Article Source
In-Context Learning; A Case Study of Simple Function Classes
- Workshop: Large Language Models and Transformers
- Speaker(s): Gregory Valiant (Stanford University)
- Location: Calvin Lab Auditorium
- Date: Friday, Aug. 18, 2023
- Time: 9 – 10 a.m. PT
- Related Paper
Abstract
In-context learning refers to the ability of a model to learn new tasks from a sequence of input-output pairs given in a prompt. Crucially, this learning happens at inference time without any parameter updates to the model.

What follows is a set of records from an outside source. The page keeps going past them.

15.890478], [-0.000698, 8.265371, 17.069161], [7.292955, 6.077972, 18.397934], [7.294949, 8.693743, 19.589163], [1.469397, 6.206895, 0.680408], [1.468583, 8.833626, 1.858646], [0.015682, 6.636903, 3.182994], [0.013732, 9.263294, 4.324584], [7.295736, 7.865763, 14.529274], [0.020533, 5.661736, 13.142428], [0.013197, 8.301481, 12.024673], [7.30302, 6.138605, 10.678989], [1.470759, 8.768824, 9.533987], [0.010734, 6.600787, 8.187945], [0.010453, 9.235558, 7.064982], [1.468392, 7.044051, 5.68595]]}, "relaxed_by_dft_angstrom": {"symbols": ["Au", "Sb", "Au", "Au", "Au", "Au", "Au", "Au", "Au", "Au", "Au", "Au", "Au", "Au", "Au", "Au", "Au", "Au", "Au", "Au", "Au", "Au", "Au", "Au", "Au", "Au", "Au", "Au", "Au", "Au", "Au", "Au", "Au", "Au", "Au", "Au", "Au", "Au", "Au", "Au", "Au", "Au", "Au", "Au", "Au", "Au", "Au", "Au", "Au", "Au", "Au", "Au", "Au", "Au", "Au", "Au", "Au", "Au", "Au", "Au", "Au", "Au", "Au", "Au", "Au", "Au", "Au", "Au", "Au", "Au", "Au", "Au", "Au", "Au", "Au", "Au", "Au", "Au", "Au", "Au", "Au", "Au", "Au", "Au", "Au", "Au", "Au", "Au", "Au", "Au", "Au", "Au", "Au", "Au", "Au", "Au"], "cell": [[8.748961, 0.0, 0.0], [0.0, 9.672341, 0.0], [-1.45816, 0.322411, 20.203903]], "positions": [[1.465257, 0.738602, 15.882967], [1.45858, 3.434235, 16.947091], [-0.011568, 1.210064, 18.402523], [-0.00312, 3.874819, 19.594096], [2.925285, 1.37605, 0.673762], [2.929682, 3.999346, 1.855516], [1.471977, 1.800395, 3.177555], [1.478737, 4.425875, 4.320829], [-0.032354, 3.000108, 14.466807], [1.469474, 0.830806, 13.135661], [1.472364, 3.470689, 11.994654], [0.010703, 1.298729, 10.672919], [2.930125, 3.932387, 9.521447], [1.470278, 1.763454, 8.184813], [1.46362, 4.401296, 7.059061], [2.927518, 2.206352, 5.684039], [2.948416, 5.677895, 15.889679], [2.933215, 8.265526, 17.070007], [1.466111, 6.118, 18.405172], [1.469616, 8.72197, 19.59129], [4.386658, 6.206613, 0.680892], [4.386656, 8.833932, 1.858569], [2.931692, 6.639155, 3.181742], [2.929137, 9.263263, 4.323655], [1.465447, 7.840997, 14.523095], [2.934986, 5.662488, 13.141644], [2.928383, 8.303038, 12.025467], [1.473154, 6.139671, 10.674358], [4.384661, 8.763871, 9.532393], [2.926072, 6.599127, 8.18587], [2.925406, 9.235086, 7.064148], [4.385218, 7.043242, 5.686667], [4.389415, 0.790566, 15.901845], [4.404135, 3.424288, 17.057547], [2.943779, 1.209952, 18.40218], [2.936412, 3.875624, 19.591868], [5.844253, 1.365259, 0.675838], [5.850269, 3.99207, 1.865752], [4.386947, 1.800264, 3.178669], [4.391268, 4.425577, 4.321005], [2.956771, 3.000688, 14.465444], [4.394427, 0.821974, 13.147369], [4.399498, 3.467474, 12.00138], [2.932956, 1.298895, 10.673829], [5.844175, 3.93218, 9.523731], [4.385534, 1.761442, 8.182819], [4.381496, 4.400615, 7.059318], [5.844233, 2.205649, 5.685407], [5.829775, 5.647207, 15.909071], [5.840816, 8.260109, 17.064432], [4.38792, 6.079038, 18.397337], [4.393743, 8.693699, 19.589915], [7.302225, 6.192816, 0.683234], [7.302372, 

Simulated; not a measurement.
{"material": "amorphous SiO₂/largely crystalline HfO₂ with an oxide layer of 75% Be and 25% Mg", "family": "dipole layers between amorphous silica and largely crystalline hafnia", "design": {"dopant": "Be", "codopant": "Mg", "share": 25}, "added_cations_1e14_per_cm2": {"Be": 5.44, "Mg": 1.81}, "method": "Learned potentials made this structure. NEP89 quenched the two films, and PET-MAD relaxed them, and then, with every mass set to 25 u, melted the middle of the stack at 5000 K, held it at 3200 K for 4.5 ps, cooled it to 1400 K in 9 ps and then to 100 K, and relaxed it. r²SCAN at 500 eV (PAW, Γ point, dipole correction) then relaxed it for up to 12 steps, towards 0.12 eV/Å. Atoms tagged 0 stayed where the potentials put them, and those tagged 2 moved as one body. The undoped stacks' and crystalline oxides' values were calculated beforehand in the DFT code, with the same PAW files. A threshold shift is the vacuum step of a blank, which is the same stack with a layer of HfO₂, less this stack's.", "check_against_measurements": "This method missed its check: for six elements, differences between mean shifts were 0.32 V off, where 0.25 was allowed and predicting no change gives 0.44. That supports a large change's direction, and not its size. The other quantities are unchecked. No measured shift was compared for Be.", "limits": "There is no silicon channel, gate metal or fixed charge, and the layer was put at the interface by hand. The potentials have no explicit long-range electrostatics. PET-MAD's energies favour large dipoles more than r²SCAN's do, so it probably exaggerates differences between layers. The slab's free faces can set its gap. The melt's height is fixed by an assumed volume for each oxide, which the added thickness mostly repeats.", "note": "This is one small glass. Its step scatters from glass to glass by 0.6 to 1.2 V, depending on the layer, so only the mean of many is a prediction. A state's shares are as the DFT code divides it among the atoms, and another division would give other shares.", "zero_of_the_shifts": "The blank only adds HfO₂ to HfO₂, which should shift nothing, yet its vacuum step lies 0.26 ± 0.05 V from that of the stack with no layer, for an unknown cause. So the zero of these shifts is unsure by about that much, and those from the blank were mostly more negative than the measured ones.", "threshold_shift_of_all_cells_V": {"mean": 0.016, "standard_error": 0.08, "cells": 127, "mean_from_the_stack_with_no_layer": 0.277}, "r2SCAN": {"vacuum_step_hafnia_less_silica_eV": -1.271, "slab_gap_eV": 4.122, "highest_filled_state_shares": {"O": 0.94, "Si": 0.04, "Hf": 0.01, "Be": 0.01, "Mg": 0.0}, "lowest_empty_state_shares": {"O": 0.4, "Si": 0.05, "Hf": 0.53, "Be": 0.02, "Mg": 0.0}, "threshold_shift_V": -0.347, "largest_force_left_eV_per_angstrom": 0.105, "dopants": {"Be": {"effective_coordination_number": 3.09, "oxygen_bond_angstrom": 1.581, "share_of_its_oxygens_on_Si": 0.58, "share_of_its_oxygens_on_Hf": 0.58}, "Mg": {"effective_coordination_number": 4.72, "oxygen_bond_angstrom": 2.084, "share_of_its_oxygens_on_Si": 0.4, "share_of_its_oxygens_on_Hf": 0.6}}, "Si_O_Si_bridges": 42, "oxygens_on_one_Si": 13, "O_O_bonds": 0}, "structure_from_the_learned_potentials": {"cell_angstrom": [10.5, 10.5, 28.0], "elements": "O O O O O O Si Si O Si Si O Si Si O O O Si O O O O O Si O Si O O O O O O Si O O Si Si Si O Si O O O O Si O O O Si O O Si Si Si O Si O O O Si O Si O O O Si O O O Si O O O Hf O Hf O O Hf O O O O O Hf Hf O O O O O O Hf O Hf O O O O Hf O O O O O O Hf Hf Hf Hf O O Hf O O O Hf Hf O O O Hf O O O Hf Hf Hf O Hf O O O Hf Hf O O Hf O O O O O Hf Be O Mg O Be Be O O Mg O O Be O Be Be O", "tags": "0100101101011100000011111000011001011101100101010000111000100011111111112112211222121222121121121111222111121211222221222121222221211211121121111111111111111111", "positions_angstrom": [[6.141, 8.973, 7.541], [8.102, 3.425, 11.024], [9.391, 1.949, 9.3], [10.166, 5.298, 6.494], [0.813, 7.702, 10.101], [6.963, 2.756, 8.653], [8.348, 3.19, 9.422], [0.598, 10.088, 12.932], [1.742, 6.793, 5.722], [4.64, 8.686, 10.669], [8.683, 5.002, 7.101], [8.784, 0.485, 11.388], [8.719, 3.184, 12.49], [3.683, 9.623, 13.597], [5.403, 3.307, 6.695], [3.148, 7.397, 7.899], [1.824, 9.548, 8.224], [3.17, 6.574, 6.495], [3.683, 3.306, 8.673], [4.172, 9.455, 9.29], [6.276, 8.51, 10.976], [8.773, 0.214, 16.89], [10.435, 8.734, 12.356], [3.476, 3.227, 10.276], [4.218, 7.129, 10.418], [0.199, 6.823, 6.245], [8.494, 9.266, 6.817], [4.538, 7.1, 5.766], [6.724, 8.22, 5.245], [4.19, 2.084, 11.23], [3.313, 6.802, 15.417], [7.877, 6.436, 6.879], [0.592, 8.653, 8.811], [1.883, 2.999, 10.584], [10.077, 9.801, 9.294], [9.016, 0.406, 9.833], [10.35, 7.469, 11.38], [6.677, 8.583, 13.916], [7.638, 0.006, 9.055], [7.21, 7.249, 11.414], [2.034, 9.679, 13.537], [3.407, 5.007, 6.746], [8.854, 4.558, 8.674], [0.368, 6.12, 12.099], [5.357, 8.448, 6.184], [8.68, 4.671, 13.296], [4.016, 9.436, 6.526], [4.875, 3.202, 13.609], [8.147, 7.855, 6.035], [7.968, 3.675, 6.415], [6.979, 1.038, 6.707], [7.304, 10.127, 7.528], [4.004, 2.13, 12.854], [5.027, 5.765, 10.143], [7.297, 9.867, 13.274], [4.506, 4.257, 7.662], [0.11, 7.644, 7.647], [5.345, 5.358, 8.575], [7.174, 7.085, 13.129], [3.329, 9.028, 7.974], [9.567, 7.525, 5.267], [6.842, 2.643, 7.043], [10.431, 3.124, 12.369], [9.999, 0.261, 13.912], [3.922, 9.385, 11.923], [2.033, 5.916, 15.531], [4.098, 4.622, 10.818], [4.266, 0.724, 13.696], [6.488, 5.902, 10.867], [1.255, 2.238, 11.872], [5.01, 8.031, 16.958], [0.955, 0.682, 11.716], [10.374, 3.617, 22.753], [3.243, 9.263, 17.404], [10.412, 7.795, 19.053], [10.373, 10.307, 21.228], [5.123, 9.189, 20.94], [10.366, 5.26, 19.005], [5.084, 6.661, 18.61], [5.122, 6.467, 20.741], [5.124, 3.937, 20.931], [6.871, 3.618, 22.75], [0.156, 2.545, 18.342], [8.623, 9.192, 20.935], [5.306, 1.389, 18.68], [6.873, 5.056, 21.221], [10.375, 6.423, 22.693], [10.371, 1.174, 22.704], [3.752, 2.733, 18.534], [1.622, 9.187, 20.936], [0.18, 3.325, 15.286], [3.295, 5.292, 19.14], [1.622, 7.715, 22.324], [3.412, 0.163, 19.002], [6.873, 4.126, 17.122], [8.624, 3.942, 20.939], [1.535, 8.068, 17.154], [0.54, 6.388, 14.979], [8.722, 8.192, 17.288], [6.884, 9.182, 17.252], [5.131, 1.216, 20.744], [8.623, 6.47, 20.738], [3.37, 8.863, 22.755], [7.002, 0.075, 19.005], [3.36, 7.812, 18.881], [5.193, 0.162, 17.083], [10.203, 4.155, 17.18], [1.623, 2.468, 22.329], [8.601, 6.698, 18.66], [5.122, 7.716, 22.327], [10.164, 0.045, 19.124], [8.607, 2.839, 16.86], [10.375, 5.054, 21.221], [3.374, 6.421, 22.697], [1.627, 6.464, 20.739], [10.371, 8.864, 22.752], [3.373, 10.301, 21.226], [10.385, 9.267, 17.616], [6.872, 6.424, 22.696], [6.873, 8.865, 22.753], [8.624, 1.222, 20.744], [1.981, 1.651, 18.253], [1.625, 3.935, 20.935], [6.779, 7.83, 18.765], [3.374, 3.615, 22.752], [3.374, 5.053, 21.222], [8.622, 7.72, 22.323], [5.124, 2.47, 22.326], [3.376, 1.173, 22.696], [8.668, 1.438, 18.512], [1.619, 1.215, 20.746], [4.994, 5.004, 17.407], [3.57, 9.476, 15.375], [6.873, 10.308, 21.228], [0.273, 4.974, 13.655], [2.363, 2.409, 13.088], [6.928, 5.33, 19.03], [8.623, 2.469, 22.33], [6.864, 2.636, 18.642], [1.611, 5.281, 17.021], [6.877, 1.175, 22.704], [1.549, 0.032, 17.213], [8.197, 2.035, 13.468], [1.604, 6.657, 18.668], [7.439, 5.519, 13.915], [8.61, 5.392, 17.047], [9.24, 1.59, 15.238], [5.006, 8.43, 13.915], [8.411, 0.396, 12.881], [5.723, 3.603, 14.792], [2.173, 4.568, 14.553], [5.712, 2.739, 16.093], [4.338, 1.36, 15.66], [6.678, 4.822, 15.015], [2.537, 2.275, 16.281], [3.908, 4.234, 18.2], [8.755, 7.315, 10.977], [4.338, 7.962, 15.414], [1.8, 3.137, 15.243], [7.074, 8.427, 15.435]]}, "structure_after_r2SCAN": {"cell_angstrom": [10.5, 10.5, 28.0], "elements": "O O O O O O Si Si O Si Si O Si Si O O O Si O O O O O Si O Si O O O O O O Si O O Si Si Si O Si O O O O Si O O O Si O O Si Si Si O Si O O O Si O Si O O O Si O O O Si O O O Hf O Hf O O Hf O O O O O Hf Hf O O O O O O Hf O Hf O O O O Hf O O O O O O Hf Hf Hf Hf O O Hf O O O Hf Hf O O O Hf O O O Hf Hf Hf O Hf O O O Hf Hf O O Hf O O O O O Hf Be O Mg O Be Be O O Mg O O Be O Be Be O", "tags": "0100101101011100000011111000011001011101100101010000111000100011111111112112211222121222121121121111222111121211222221222121222221211211121121111111111111111111", "positions_angstrom": [[6.141, 8.973, 7.541], [8.093, 3.444, 11.005], [9.391, 1.949, 9.3], [10.166, 5.298, 6.494], [0.876, 7.719, 10.081], [6.963, 2.756, 8.653], [8.35, 3.188, 9.413], [0.626, 10.097, 12.855], [1.742, 6.793, 5.722], [4.656, 8.67, 10.639], [8.683, 5.002, 7.101], [8.836, 0.53, 11.368], [8.761, 3.23, 12.449], [3.71, 9.623, 13.523], [5.403, 3.307, 6.695], [3.148, 7.397, 7.899], [1.824, 9.548, 8.224], [3.17, 6.574, 6.495], [3.683, 3.306, 8.673], [4.172, 9.455, 9.29], [6.293, 8.519, 10.905], [8.964, 0.402, 16.698], [10.438, 8.739, 12.307], [3.501, 3.245, 10.273], [4.233, 7.118, 10.402], [0.199, 6.823, 6.245], [8.494, 9.266, 6.817], [4.538, 7.1, 5.766], [6.724, 8.22, 5.245], [4.228, 2.116, 11.232], [3.537, 6.789, 15.219], [7.877, 6.436, 6.879], [0.592, 8.653, 8.811], [1.915, 3.024, 10.576], [10.077, 9.801, 9.294], [9.022, 0.411, 9.819], [10.356, 7.492, 11.309], [6.78, 8.634, 13.804], [7.638, 0.006, 9.055], [7.25, 7.273, 11.324], [2.049, 9.695, 13.474], [3.407, 5.007, 6.746], [8.854, 4.558, 8.674], [0.343, 6.11, 11.959], [5.357, 8.448, 6.184], [8.743, 4.722, 13.229], [4.016, 9.436, 6.526], [4.843, 3.115, 13.758], [8.147, 7.855, 6.035], [7.968, 3.675, 6.415], [6.979, 1.038, 6.707], [7.304, 10.127, 7.528], [4.009, 2.124, 12.841], [5.052, 5.764, 10.139], [7.354, 9.938, 13.169], [4.506, 4.257, 7.662], [0.11, 7.644, 7.647], [5.345, 5.358, 8.575], [7.276, 7.13, 13.026], [3.329, 9.028, 7.974], [9.567, 7.525, 5.267], [6.842, 2.643, 7.043], [10.457, 3.138, 12.297], [10.042, 0.309, 13.821], [3.908, 9.351, 11.874], [2.21, 5.984, 15.307], [4.137, 4.624, 10.833], [4.296, 0.707, 13.605], [6.523, 5.91, 10.831], [1.268, 2.237, 11.833], [5.189, 8.157, 16.77], [1.002, 0.682, 11.634], [10.59, 3.845, 22.527], [3.452, 9.445, 17.246], [10.623, 8.003, 18.845], [10.588, 10.536, 21.002], [5.339, 9.417, 20.714], [10.568, 5.47, 18.787], [5.274, 6.846, 18.402], [5.338, 6.695, 20.515], [5.339, 4.166, 20.705], [7.087, 3.846, 22.524], [0.342, 2.741, 18.19], [8.838, 9.421, 20.709], [5.505, 1.624, 18.403], [7.089, 5.284, 20.995], [10.591, 6.652, 22.467], [10.586, 1.402, 22.479], [3.906, 2.935, 18.373], [1.838, 9.416, 20.71], [0.316, 3.406, 15.121], [3.481, 5.5, 18.914], [1.838, 7.943, 22.099], [3.641, 0.375, 18.813], [7.091, 4.315, 17.023], [8.84, 4.171, 20.713], [1.736, 8.225, 16.944], [0.716, 6.495, 14.782], [8.929, 8.394, 17.09], [7.07, 9.344, 17.051], [5.346, 1.445, 20.518], [8.839, 6.698, 20.512], [3.586, 9.092, 22.529], [7.179, 0.282, 18.764], [3.554, 8.012, 18.703], [5.321, 0.294, 16.849], [10.401, 4.315, 17.011], [1.839, 2.697, 22.104], [8.822, 6.905, 18.436], [5.338, 7.945, 22.102], [10.388, 0.252, 18.906], [8.782, 3.02, 16.712], [10.591, 5.282, 20.996], [3.589, 6.649, 22.471], [1.843, 6.693, 20.513], [10.587, 9.093, 22.526], [3.589, 10.53, 21.001], [10.6, 9.451, 17.409], [7.088, 6.652, 22.47], [7.089, 9.094, 22.528], [8.84, 1.45, 20.518], [2.159, 1.819, 18.121], [1.841, 4.164, 20.709], [6.981, 8.02, 18.557], [3.59, 3.843, 22.526], [3.59, 5.282, 20.996], [8.838, 7.948, 22.097], [5.34, 2.698, 22.1], [3.591, 1.401, 22.47], [8.86, 1.625, 18.331], [1.835, 1.443, 20.521], [5.196, 5.167, 17.243], [3.63, 9.428, 15.229], [7.089, 10.536, 21.003], [0.342, 5.035, 13.549], [2.364, 2.402, 13.077], [7.148, 5.54, 18.817], [8.839, 2.698, 22.104], [7.088, 2.848, 18.543], [1.792, 5.4, 16.813], [7.093, 1.403, 22.478], [1.768, 0.208, 17.05], [8.246, 2.096, 13.444], [1.808, 6.841, 18.44], [7.517, 5.594, 13.805], [8.821, 5.574, 16.832], [9.387, 1.718, 15.125], [5.134, 8.476, 13.808], [8.483, 0.454, 12.854], [5.79, 3.685, 14.812], [2.287, 4.644, 14.319], [5.866, 2.846, 16.145], [4.474, 1.595, 15.482], [6.749, 4.892, 14.893], [2.689, 2.441, 16.114], [4.074, 4.418, 17.993], [8.778, 7.367, 10.844], [4.478, 8.0, 15.275], [1.936, 3.199, 15.006], [7.262, 8.454, 15.295]]}, "run_times": ["melt and quench of 2 cells with the learned potential PET-MAD, 64 runs (160 atoms): 1,995 to 9,053 s each on 4 vCPUs (AMD EPYC, Intel Xeon).", "r²SCAN relaxation, 128 runs (160 atoms): 138 to 1,126 s each on 16 vCPUs (AMD EPYC, Intel Xeon).", "HSE06 single point, 4 runs (160 atoms): 583 to 738 s each on 16 vCPUs (Intel Xeon)."]}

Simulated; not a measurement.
{"material": "HfO2 with Ca on 3.12% of the cation sites and compensating vacancies on 1.56% of the O sites, as a (111) film at +3% biaxial strain", "series": ["Fluorite oxides with 1 Ca on cation sites and 1 anion vacancy, in a cell of 32 formula units, as a (111) film at +3% strain: the host changes", "HfO2 with 1 X on cation sites and 1 anion vacancy, in a cell of 32 formula units, as a (111) film at +3% strain: the element X changes", "HfO2 with 1 Ca on cation sites and 1 anion vacancy, in a cell of 32 formula units, as a (111) film: the strain changes"], "method": "Plane-wave PAW DFT in our DFT code, with static nuclei, in a neutral periodic cell of 32 formula units, Hf31CaO63. Structures were searched with the learned potential PET-MAD, which also proposed the steps, and relaxed on r²SCAN+rVV10's forces at the k-point (¼, ¼, ¼). Values in r²SCAN, PBEsol and LDA are each relaxed again in that functional, on its own lattice, and HSE06's are single points on the r²SCAN+rVV10 structures. Energies, gaps and charges are taken on four k-points that include Γ, after a search for lower electronic states, which also tries spin in the main method, and in the others if the gap is narrow. A gap is between the last filled and the first empty level there, a defect's included. The smooth cutoff is centred at 570 eV, or 510 eV in HSE06. The film is a bulk cell with no surfaces, whose plane is held at this strain from the same composition's stress-free polar phase (positive is tensile). It can stretch and shear out of that plane. The polar phase's long axis is a, its polar and spacer layers alternate along b, and its polar axis is c. Space groups are those of the pure oxides. Each phase was tested for a plateau by relaxing its atoms further, towards 0.001 eV/Å, and then its cell if they moved, and any fall of over 0.5 meV per formula unit was kept. The cations are in one fixed quasi-random arrangement. Coordinations are Hoppe's effective ones, with their weighted bond lengths. PET-MAD tried each compensating vacancy or guest anion on each site in turn, separately in each stress-free phase. The search for the tetragonal phase leans against forms in which Hf and Zr lose their eighth bond, and of two searches for a sevenfold phase, one that keeps it whole is preferred to one that half collapses. Each rival phase is clamped to the same plane, in the lowest of the orientations that fit it best. The polar phase has the film's named orientation, and is listed again in its own lowest one, which is the fair match for its rivals. Lattices are in the first one's axes. Two cells' levels are lined up by the mean electrostatic potential at their O atoms. There is no vibrational, surface or interface energy.", "known_errors": ["The checks against measurements give mean differences, for r²SCAN+rVV10 unless another method is named. Our marks were set beforehand. A value's is in brackets, and changes between compositions or stresses have to be within 50% of their size, with 80% going the right way.", "The polar phase's lattice constants, against measured ones of HfO2 with Ce, Y or Zr and of ZrO2: 0.6% off on 16 values (mark 1%). This met our marks.", "The HSE06 gap, against a film of Hf0.5Zr0.5O2: 6% too high on 1 value (mark 10%). This met our marks.", "The tetragonal phase's energy over the monoclinic's at 0 K, against the heats of that change in hot HfO2 and ZrO2: 28% too high on 2 values (mark 30%); the change is 98% off. This missed our marks.", "Whether the dopants with which one lab found a high remanent polarisation (Y, La, Sr, Ba, Nd, Sm and Er) favour polar over monoclinic HfO2, at 6.25%, more than those with a low one (Al, Ga, In, Mg, Co and Ni): 42 of 42 pairs go the right way. This met our marks. The order within either group wasn't tested.", "Which way HfO2's phases move with more Y, Sr, Ba, Mg or Ce, against experiment: 5 of 6 go the right way. This met our marks. The wrong one is Mg's.", "Other dopants weren't checked, nor the effects of vacancies or strain.", "VASP's r²SCAN+rVV10 differs by 6% on 23 energies (of 36 meV per formula unit on average).", "In undoped crystals, on 33 energies (of 47 meV per formula unit on average), the differences from the RPA are 6% for r²SCAN+rVV10, 33% for r²SCAN, 13% for PBEsol, 35% for LDA and 50% for HSE06.", "A doped cell's stress-free phases are searched twice, the second time harder. In 49 random cases, whole runs with one of those searches each ended over 2 meV per formula unit apart in 21 of 218 phases, and their energies between phases differed by 5.4% on average, and 40 meV per formula unit at most (and 6 more had a value in only one of the two runs). So a lower form may remain.", "Another quasi-random arrangement of the dopants changed 84 energies between phases by 24% on average, and 28 meV per formula unit at most."], "doubts": ["Some of these results are doubtful; see the notes after them."], "energy_over_the_polar_phase_meV_per_formula_unit": {"monoclinic (P2₁/c)": {"r²SCAN+rVV10": -46.0, "r²SCAN": -50.6, "PBEsol": -52.8, "LDA": -49.1, "HSE06": -39.0, "methods_agree_on_the_sign": "yes"}, "antipolar orthorhombic (Pbca)": {"r²SCAN+rVV10": -0.5, "r²SCAN": 3.0, "PBEsol": 0.4, "LDA": -0.3, "HSE06": 1.8, "methods_agree_on_the_sign": "too close to tell"}, "tetragonal (P4₂/nmc)": {"r²SCAN+rVV10": 14.4, "r²SCAN": 16.7, "PBEsol": 9.8, "LDA": 4.6, "HSE06": 18.4, "methods_agree_on_the_sign": "yes"}, "non-polar orthorhombic (Pbcn)": {"r²SCAN+rVV10": 38.7, "r²SCAN": 7.6, "PBEsol": 36.0, "HSE06": -2.3, "methods_agree_on_the_sign": "no among these, but there is no value in LDA"}, "best-oriented polar": {"r²SCAN+rVV10": 0.0, "r²SCAN": 0.0, "PBEsol": 0.0, "LDA": 0.0, "HSE06": 0.0, "methods_agree_on_the_sign": "too close to tell"}}, "lowest_of_these": {"r²SCAN+rVV10": "monoclinic", "r²SCAN": "monoclinic", "PBEsol": "monoclinic", "LDA": "monoclinic", "HSE06": "monoclinic"}, "changes": {"from": "HfO2 with Ca on 3.12% of the cation sites and compensating vacancies on 1.56% of the O sites, as a (111) film at 0% biaxial strain", "the monoclinic (P2₁/c) phase's energy over that of the polar phase in the film's named orientation, in meV per formula unit": {"r²SCAN+rVV10": -94.2, "r²SCAN": -77.9, "PBEsol": -90.6, "LDA": -108.9, "HSE06": -52.2, "methods_agree_on_the_sign": "yes", "note": "The other case's record lists a doubt on this."}, "the antipolar orthorhombic (Pbca) phase's energy over that of the polar phase in the film's named orientation, in meV per formula unit": {"r²SCAN+rVV10": 16.3, "r²SCAN": 16.6, "PBEsol": 14.3, "LDA": 15.1, "HSE06": 14.4, "methods_agree_on_the_sign": "yes"}, "the tetragonal (P4₂/nmc) phase's energy over that of the polar phase in the film's named orientation, in meV per formula unit": {"r²SCAN+rVV10": -39.1, "r²SCAN": -37.3, "PBEsol": -39.2, "LDA": -35.2, "HSE06": -30.7, "methods_agree_on_the_sign": "yes", "note": "The other case's record lists a doubt on this."}, "the best-oriented polar phase's energy over that of the polar phase in the film's named orientation, in meV per formula unit": {"r²SCAN+rVV10": 0.0, "r²SCAN": 0.0, "PBEsol": 0.0, "LDA": 0.0, "HSE06": 0.0, "methods_agree_on_the_sign": "too close to tell"}, "the polar phase's gap, in eV": {"r²SCAN+rVV10": 0.1, "r²SCAN": 0.09, "PBEsol": 0.07, "LDA": 0.11, "HSE06": 0.08, "methods_agree_on_the_sign": "yes"}, "the polar phase's last filled and first empty levels, in eV": {"HSE06": [0.0, 0.08]}}, "phases": {"polar orthorhombic (Pca2₁)": {"search": "PET-MAD relaxed 17 starts, of which 17 kept this phase, and r²SCAN+rVV10 refined 1.", "r²SCAN+rVV10": {"a_b_c_A": [5.303, 5.086, 5.108], "angles_deg": [92.2, 92.2, 91.9], "volume_per_cation_site_A3": 34.37, "by_element": {"Ca": {"coordination": 5.9, "bond_A": 2.321, "bader_charge_e": 1.58}, "Hf": {"coordination": 6.5, "bond_A": 2.137, "bader_charge_e": 2.73}, "O": {"coordination": 3.3, "bond_A": 2.141, "bader_charge_e": -1.37}}, "mean_anion_shifts_from_fluorite_A": {"tetragonal_along_a": 0.358, "polar_along_c": 0.237, "antipolar_along_c": 0.245}, "mean_stress_in_the_plane_GPa": 8.9, "rms_shift_from_the_pure_phase_A": 0.12}, "r²SCAN": {"a_b_c_A": [5.328, 5.098, 5.122], "angles_deg": [92.2, 92.1, 91.9]}, "PBEsol": {"a_b_c_A": [5.299, 5.086, 5.105], "angles_deg": [92.2, 92.2, 92.0]}, "LDA": {"a_b_c_A": [5.243, 5.046, 5.06], "angles_deg": [92.2, 92.3, 92.0]}, "gap_eV": {"r²SCAN+rVV10": 4.15, "r²SCAN": 4.22, "PBEsol": 3.71, "LDA": 3.7, "HSE06": 5.29}, "lowest_sites_found": [{"what": "anion vacancy", "bonded_sites": ["Ca", "Hf",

I will discuss our empirical efforts that shed light on some basic aspects of in-context learning: To what extent can Transformers, or other models such as LSTMs be efficiently trained to in-context learn fundamental function classes, such as linear models, sparse linear models, and small decision trees? How can one evaluate in-context learning algorithms? And what are the qualitative differences between these architectures with respect to their ability to be trained to perform in-context learning? I will also discuss subsequent work of other researchers which illuminates connections between language modeling and learning: must a good language model be able to perform in-context learning? Do large language models know how to perform regression? And are such primitives useful for language-centric tasks? This talk will be mostly based on joint work with Shivam Garg, Dimitris Tsipras, and Percy Liang.